Index Techniques

Pinot currently supports the following index techniques, where each of them have their own advantages in different query scenarios.

Forward Index

Dictionary-Encoded Forward Index with Bit Compression

For each unique value from a column, we assign an id to it, and build a dictionary from the id to the value. Then in the forward index, we only store the bit-compressed ids instead of the values.

With few number of unique values, dictionary-encoding can significantly improve the space efficiency of the storage.

Raw Value Forward Index

In contrast to the dictionary-encoded forward index, raw value forward index directly stores values instead of ids.

Without the dictionary, the dictionary lookup step can be skipped for each value fetch. Also, the index can take advantage of the good locality of the values, thus improve the performance of scanning large number of values.

Sorted Forward Index with Run-Length Encoding

On top of the dictionary-encoding, all the values are sorted, so sorted forward index has the advantages of both good compression and data locality.

Sorted forward index can also be used as inverted index.
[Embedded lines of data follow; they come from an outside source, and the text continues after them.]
When a (10-10) film of Ti2Ga (about 8 Å thick, with Ag for the outermost Ga) is calculated with r2SCAN, the electronic DOS in a window of about ±0.2 eV centered on the Fermi energy is 1.306 states/eV per atom. We ran PBE+D3(BJ) on the (110) surface of LaH3 (Fm-3m) (11.7 Å film) and found that its ionization potential is 2.46 eV. We ran mBJ on a neutral S-on-Pb antisite in PbSnS2 (Amm2) (24-atom cell) and found that its total spin moment per cell is 2 Bohr magnetons and its maximum spin magnetic moment on a single atom is 0.778 Bohr magnetons. When HfTiS4 (P2/m) is calculated with PBE+D3(BJ), the cell parameter a is 5.637 Å, the lattice constant b is 3.490 Å, the c lattice constant is 6.039 Å, the crystal density is 4.956 g cm⁻³, the mean distance to the closest neighbouring atom is 2.449 Å and the lattice angle β of the conventional cell is 90.05 degrees. When the (010) surface plane of AuAlS$_3$ (No. 9) (22.5 Å slab) is calculated with PET-OMat-S (machine-learned potential), the surface energy γ is 0.09 J/m2. We ran PBEsol on HfCo$_4$Al$_8$ (No. 12) and found that its cell parameter a is 9.731 Å, its lattice constant b is 8.344 Å and its c lattice constant is 5.008 Å. In experiments on the (10-10) surface of ZnO (P63mc), the electron affinity is 4.6 eV ((10-10) face). When the (10-10) surface of wurtzite ZnO (P63mc) (5.7 Å film) is calculated with optB88-vdW, the electron affinity (EA) is 4.38 eV. As measured, NbC (Fm-3m) has a work function of 3.8 eV. When the (110) surface plane of NbC (No. 216) (6.8 Å slab) is calculated with rev-vdW-DF2, the work function Φ is 4.25 eV. When Ga$_2$Al$_3$AsSb$_4$ (No. 8) is calculated with PBEsol, the cell parameter a is 7.411 Å, the lattice constant b is 4.279 Å and the c lattice constant is 17.66 Å. When the (110) surface plane of Zr$_2$PdZn (No. 123) (9.5 Å slab) is calculated with PBE, the work function Φ is 4.23 eV. When a neutral vacancy on the Si sublattice in ordered Ge$_{0.5}$Si$_{0.5}$O$_2$ (No. 13) (periodic cell with 24 atoms) is calculated with PBE, the total spin moment per cell is 4 Bohr magnetons and the maximum spin magnetic moment on a single atom is 0.456 Bohr magnetons. In experiments on VMn2Al (Fm-3m), the ordered moment is 1.5 μB (for Mn, give or take 0.3, by neutron diffraction). When L21 VMn$_2$Al is calculated with PBEsol (remark: doubtful), the electronic DOS in a window of about ±0.4 eV centered on the Fermi energy is 0.694 states/eV per atom and the maximum spin magnetic moment on a single atom is 1.305 Bohr magnetons. When Co substituting for Ni in HfNi2Si2 (I4/mmm) (1 in 10) is calculated with PBEsol, the electronic DOS in a window of about ±0.4 eV centered on the Fermi energy is 0.557 states/eV per atom. We ran PBEsol on a neutral O self-interstitial in ferroelectric LiTaO$_3$ (periodic cell with 40 atoms) and found that its maximum atomic displacement in the host lattice is 0.756 Å. When a sheet of BiSbSe3 (R3m) (2 layers) is calculated with PBE+D3(BJ), the cleavage energy E$_{cl}$ is 0.42 J/m2. We ran PBE on AuCu3-type YSn3 (Pm-3m) (remark: doubtful) and found that its electronic DOS in a window of about ±0.2 eV centered on the Fermi energy is 0.485 states/eV per atom. Measurements on PtSn4 (orthorhombic PtSn4, Ccce) find a work function of 4.7 eV (film, (010) face, photoemission secondary electron cut-off). When the (001) surface plane of PtSn$_4$ (No. 68) (12.8 Å slab) is calculated with rev-vdW-DF2, the work function Φ is 4.43 eV. We ran PBE on CoAgCu$_3$ (No. 44) and found that its cell parameter a is 2.643 Å, its lattice constant b is 3.641 Å, its c lattice constant is 13.46 Å, its crystal density is 9.167 g cm⁻³, its mean distance to the closest neighbouring atom is 2.537 Å and its minimum interatomic distance is 2.489 Å. When the (010) surface plane of Cd$_2$Zn$_2$Se$_3$Te (No. 8) (8.4 Å slab) is calculated with PBE0@PBE, the ionization potential is 6.48 eV. When a substitutional Sb impurity at the Hg site in ordered Hg$_{0.25}$Zn$_{0.75}$S (No. 115) (at a (001) biaxial strain of +1.2% (ordered structure's axes), site fraction 1/4) is calculated with HSE06 (remark: doubtful: the moment doesn't fit the electron count, so bands are partly filled on this k-mesh), the computed widest band gap in the vicinity of the Fermi level is 1.690 eV, the computed energy separation between the highest filled and lowest empty states is 0.000 eV, the total spin moment per cell is 0.750 Bohr magnetons and the maximum spin magnetic moment on a single atom is 0.174 Bohr magnetons. When the (11-20) surface plane of CuPt-type GaAs$_{0.5}$Sb$_{0.5}$ (6.3 Å slab) is calculated with revPBE, the ionization potential is 4.60 eV. As measured, Na3Bi (P63/mmc) has a density of 3.7 g/cm³ (X-ray density). We ran PBEsol on cubic Na$_3$Bi and found that its cell parameter a is 7.594 Å, its crystal density is 4.216 g cm⁻³, its mean distance to the closest neighbouring atom is 3.288 Å and its minimum interatomic distance is 3.288 Å. When a free-standing 2D crystal of CaCdI$_4$ (No. 10) (2-layer) is calculated with PET-MAD-S 1.6+D3(BJ) (machine-learned potential), the cleavage energy E$_{cl}$ is 0.20 J/m2. We ran LDA on a free-standing 2D crystal of Sb$_2$SeTe$_2$ (No. 160) (layer count 1) (remark: doubtful) and found that its electron affinity (EA) is 4.39 eV.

First-principles data

Formula; Space group; Functional; Minimum nearest-neighbour distance [Å]
AgCo2Cu; No. 8; PBEsol; 2.429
DFT-PBEsol run on SrLa2Ag6 (space group P6/mmm) finished: density of states within about 0.4 eV of the Fermi energy = 0.661 states/eV per atom
DFT-HSE06 run on SrInAlTe4 (space group P4/nbm) finished: theoretical bandgap energy = 1.5 eV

Inverted Index (only available with dictionary-encoded indexes)

Bitmap Inverted Index

Pinot maintains a map from each value to a bitmap, which makes value lookup to be constant time.

Sorted Inverted Index

Because the values are sorted, the sorted forward index can directly be used as inverted index, with constant time lookup and good data locality.

Advanced Index

Star-Tree Index

Unlike other index techniques which work on single column, Star-Tree index is built on multiple columns, and utilize the pre-aggregated results to significantly reduce the number of values to be processed, thus improve the query performance.